Task set:
A: Using the fictitious letter about a marriage, answer the following, marking each answer to match:
(i) How long ago did the recipient get married?
(ii) Why was Jon in town last week?
(iii) Which single word does the writer use to describe what the recipient is experiencing?
B: In one to three sentences, explain why, according to the fictitious letter about a marriage, the writer and Nancy did not ask a direct question after guessing that something was off in the relationship with Jon.

[Text segment — start]

The situation described in the following letter is entirely fictitious, including persons, names, crimes, sins, relationships, circumstances and all particulars. The kind of situation that is described, however, is all too common and my hope is that biblical principles applied to this fictitious scenario may be of some help to individuals tangled up in a real one.
Thank you for your letter, and thank you also for your request for our perspective on your marriage. Since you got married five years ago, we have only seen you intermittently, at family reunions and such. After a year or so, Nancy and I guessed that something was off in your relationship with Jon, but didn’t have enough to go on that would justify asking a direct question. But we did have enough to start praying about it, and enough to regard your letter as a direct answer to that prayer. So thank you for writing.
You mentioned in the letter than Jon knew you were writing, and that he was grateful for it. Your letter contained a pretty thorough expression of your unhappiness in your marriage, and since Jon was in town for his conference last week, I took the opportunity to have lunch with him and get his take on everything. You asked us to tell you what we see, and I am glad we can answer that having heard from both of you. But given the nature of what I am going to say here, I am just sending this letter to you and not to Jon. If you would like to, you may share it with him. I would encourage that, but wanted to write to you privately first.
If I could, I would like to start by summarizing your complaint, which falls under two general heads. The first is that Jon seems incapable of meeting your needs, and the second is that you feel like you are trapped in a severe identity crisis. Who are you? What are you for? Why do all your desires to express yourself creatively seem thwarted at every turn? You believed early on that having children would answer the questions, or resolve the problems, but in your experience the two kids have only accentuated your sense of alienation. And that is the one word I would use to describe what you are experiencing—alienation. When Jon tries to speak to you, or fellowship with you, it seems to you like he is shouting across a chasm. It would be the same thing for you if you tried to commune with him, but you are tired and exhausted, and don’t feel like shouting across that chasm. Is this a faithful summary?

[Text segment — finish]
[Supplied entries — start]

Relaxed structures from a DFT study of an adlayer of dmbd on Al-terminated RuAl(100)

They can include metastable forms and reference structures, such as a clean host or a free molecule. Learned potentials proposed many of the starting structures, and made any amorphous part.

A slab (Al48C24H40Ru36), relaxed in rev-vdW-DF2 with the first 48 atoms held:
148
Lattice="10.7907 0 0 -4.1503 9.9606 0 0 0 30" pbc="T T F"
Al 0 0 6
Al 4.15 0.83 6
Al 8.3 1.66 6
Al 1.66 2.49 6
Al 5.81 3.32 6
Al -0.83 4.15 6
Al 3.32 4.98 6
Al 7.471 5.81 6
Al 0.83 6.64 6
Al 4.98 7.471 6
Al -1.66 8.3 6
Al 2.49 9.131 6
Ru 2.075 0.415 7.496
Ru 6.225 1.245 7.496
Ru -0.415 2.075 7.496
Ru 3.735 2.905 7.496
Ru 7.886 3.735 7.496
Ru 1.245 4.565 7.496
Ru 5.395 5.395 7.496
Ru -1.245 6.225 7.496
Ru 2.905 7.056 7.496
Ru 7.055 7.886 7.496
Ru 0.415 8.716 7.496
Ru 4.565 9.546 7.496
Al 0 0 8.993
Al 4.15 0.83 8.993
Al 8.3 1.66 8.993
Al 1.66 2.49 8.993
Al 5.81 3.32 8.993
Al -0.83 4.15 8.993
Al 3.32 4.98 8.993
Al 7.471 5.81 8.993
Al 0.83 6.64 8.993
Al 4.98 7.471 8.993
Al -1.66 8.3 8.993
Al 2.49 9.131 8.993
Ru 2.075 0.415 10.489
Ru 6.225 1.245 10.489
Ru -0.415 2.075 10.489
Ru 3.735 2.905 10.489
Ru 7.886 3.735 10.489
Ru 1.245 4.565 10.489
Ru 5.395 5.395 10.489
Ru -1.245 6.225 10.489
Ru 2.905 7.056 10.489
Ru 7.055 7.886 10.489
Ru 0.415 8.716 10.489
Ru 4.565 9.546 10.489
Al 0.002 0.015 12.003
Al 4.142 0.782 12.018
Al 8.295 1.634 12.01
Al 1.652 2.471 11.992
Al 5.81 3.293 11.959
Al -0.83 4.133 11.953
Al 3.317 4.985 11.956
Al 7.461 5.842 11.953
Al 0.844 6.672 11.985
Al 4.983 7.487 12.003
Al -1.646 8.342 12.014
Al 2.49 9.13 12.018
Ru -1.235 6.248 13.429
Ru -0.401 2.068 13.522
Ru 3.728 2.862 13.453
Ru 7.867 3.732 13.458
Ru 1.236 4.589 13.468
Ru 5.396 5.403 13.463
Ru 2.895 7.064 13.521
Ru 7.059 7.96 13.548
Ru 2.059 0.414 13.599
Ru 6.212 1.196 13.555
Ru 0.432 8.692 13.615
Ru 4.584 9.528 13.565
Al -0.85 4.15 14.735
Al 3.325 4.953 14.731
Al 7.486 5.823 14.709
Al 5.764 3.312 14.761
Al 8.298 1.695 14.949
Al 1.706 2.573 14.968
Al 0.759 6.608 15.044
Al 5.03 7.446 15.013
Al -0.031 0.136 15.133
Al 4.156 0.815 15.064
Al -1.659 8.272 15.051
Al 2.565 9.087 15.09
H -2.211 6.533 16.683
H 2.516 7.344 16.726
H -0.587 5.38 16.75
H 4.109 6.119 16.78
C 8.012 1.9 16.937
H 7.165 2.603 17.001
C 1.919 2.79 16.985
C 0.3 6.03 16.991
C 4.97 6.808 16.983
C -2.055 7.605 16.982
C 3.996 0.842 17.118
H 5.843 6.152 17.149
C 2.594 8.395 17.072
H 5.324 9.62 17.148
C 10.398 0.271 17.193
H 2.979 0.427 17.245
H 7.619 0.896 17.183
H 1.619 1.746 17.169
H 1.109 5.334 17.242
H -3.052 8 17.214
H 1.085 3.428 17.3
H 1.59 8.667 17.428
H 4.703 0.099 17.503
C 3.16 3.089 17.708
H -3.777 9.596 17.656
C 4.152 2.138 17.796
C 9.09 2.291 17.861
C 10.172 1.467 18.046
H 8.252 4.263 18.124
H 2.735 5.181 18.096
C -1.154 7.655 18.147
C -0.028 6.883 18.157
C 4.687 7.648 18.152
C 3.563 8.439 18.18
H 6.079 1.578 18.599
C 3.198 4.313 18.578
C 8.854 3.531 18.689
C 5.274 2.291 18.791
H 5.716 3.297 18.812
H 4.212 4.611 18.871
H -1.011 4.036 18.999
H 1.258 1.2 19.133
H 6.572 7.098 19.06
H -2.446 9.086 19.128
H 1.896 6.785 19.159
C 0.26 1.638 19.264
C 5.626 7.588 19.329
C -1.554 8.488 19.341
H 8.049 0.229 19.426
C 0.822 6.754 19.392
C 3.266 9.283 19.394
H 2.217 9.604 19.41
H 2.623 4.133 19.507
H 0.396 2.689 19.556
H 8.281 3.299 19.608
H 5.862 8.584 19.734
H -0.758 9.184 19.651
H 4.895 2.087 19.812
H 0.634 5.781 19.883
H -0.206 1.126 20.128
H 0.618 7.538 20.132
H 5.18 7.004 20.157
H -1.791 7.856 20.216
H 3.459 8.728 20.326

A slab (Al48C30H50Ru36), relaxed in rev-vdW-DF2 with the first 48 atoms held:
164
Lattice="10.7907 0 0 -4.1503 9.9606 0 0 0 30" pbc="T T F"
Al 0 0 6
Al 4.15 0.83 6
Al 8.3 1.66 6
Al 1.66 2.49 6
Al 5.81 3.32 6
Al -0.83 4.15 6
Al 3.32 4.98 6
Al 7.471 5.81 6
Al 0.83 6.64 6
Al 4.98 7.471 6
Al -1.66 8.3 6
Al 2.49 9.131 6
Ru 2.075 0.415 7.496
Ru 6.225 1.245 7.496
Ru -0.415 2.075 7.496
Ru 3.735 2.905 7.496
Ru 7.886 3.735 7.496
Ru 1.245 4.565 7.496
Ru 5.395 5.395 7.496
Ru -1.245 6.225 7.496
Ru 2.905 7.056 7.496
Ru 7.055 7.886 7.496
Ru 0.415 8.716 7.496
Ru 4.565 9.546 7.496
Al 0 0 8.993
Al 4.15 0.83 8.993
Al 8.3 1.66 8.993
Al 1.66 2.49 8.993
Al 5.81 3.32 8.993
Al -0.83 4.15 8.993
Al 3.32 4.98 8.993
Al 7.471 5.81 8.993
Al 0.83 6.64 8.993
Al 4.98 7.471 8.993
Al -1.66 8.3 8.993
Al 2.49 9.131 8.993
Ru 2.075 0.415 10.489
Ru 6.225 1.245 10.489
Ru -0.415 2.075 10.489
Ru 3.735 2.905 10.489
Ru 7.886 3.735 10.489
Ru 1.245 4.565 10.489
Ru 5.395 5.395 10.489
Ru -1.245 6.225 10.489
Ru 2.905 7.056 10.489
Ru 7.055 7.886 10.489
Ru 0.415 8.716 10.489
Ru 4.565 9.546 10.489
Al 4.116 0.788 11.945
Al 5.832 3.368 11.945
Al 8.33 1.683 11.985
Al 1.625 2.471 11.991
Al -0.801 4.143 12.006
Al 3.329 5.017 11.994
Al 7.494 5.844 12.003
Al 0.845 6.614 12.002
Al 4.967 7.501 12.011
Al -1.675 8.269 12.006
Al 2.485 9.096 11.983
Al 6.604 9.959 12.006
Ru 6.217 1.253 13.376
Ru 3.733 2.901 13.415
Ru 2.017 0.356 13.5
Ru 7.935 3.785 13.509
Ru 1.284 4.537 13.532
Ru 5.439 5.466 13.51
Ru 0.411 8.652 13.513
Ru 4.494 9.593 13.534
Ru -0.435 2.056 13.576
Ru -1.206 6.202 13.556
Ru 2.906 7.072 13.571
Ru 7.018 7.914 13.563
Al 4.127 0.817 14.676
Al 5.811 3.344 14.684
Al 1.741 2.411 14.917
Al 3.429 4.911 14.915
Al 8.176 1.746 14.992
Al -0.712 4.105 15.048
Al 7.543 5.846 15.039
Al 0.916 6.54 15.043
Al -1.646 8.251 15.018
Al 2.387 9.227 15.001
Al 10.691 0.006 15.068
Al 4.925 7.534 15.051
H 6.224 2.351 16.525
H 5.235 0.777 16.566
H 9.035 0.353 16.745
H 3.853 8.788 16.785
C 7.299 2.272 16.861
C 3.777 4.584 16.947
H 6.628 7.009 16.903
C 1.665 9.835 16.911
C 2.067 2.241 16.955
H 1.5 3.205 16.997
H 2.696 4.856 17.028
C 4.406 7.862 17.036
C -1.847 8.542 17.029
H -2.872 8.952 16.976
C 10.095 0.263 17.057
H 7.632 3.299 17.061
C -0.74 4.116 17.113
H -1.433 4.982 17.125
C 7.277 6.13 17.058
C 0.895 6.517 17.106
H -0.18 6.795 17.09
H 1.414 1.414 17.241
H 4.396 5.441 17.22
H 0.912 9.078 17.16
H -1.181 9.396 17.218
H -0.384 1.283 17.323
H 6.607 5.301 17.329
H 3.634 7.117 17.267
H -1.311 3.217 17.365
H 1.48 7.402 17.375
C 3.218 2.334 17.817
C 4.04 3.449 17.803
C 6.598 0.274 18.096
C 7.304 1.442 18.077
C 0.302 4.336 18.123
C 1.082 5.476 18.117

[Supplied entries — finish]

Answers in order:
A:
(i) Five years ago.
(ii) He was in town for his conference.
(iii) Alienation.

B: They did not have enough to go on that would justify asking a direct question. They did, however, have enough to start praying about it.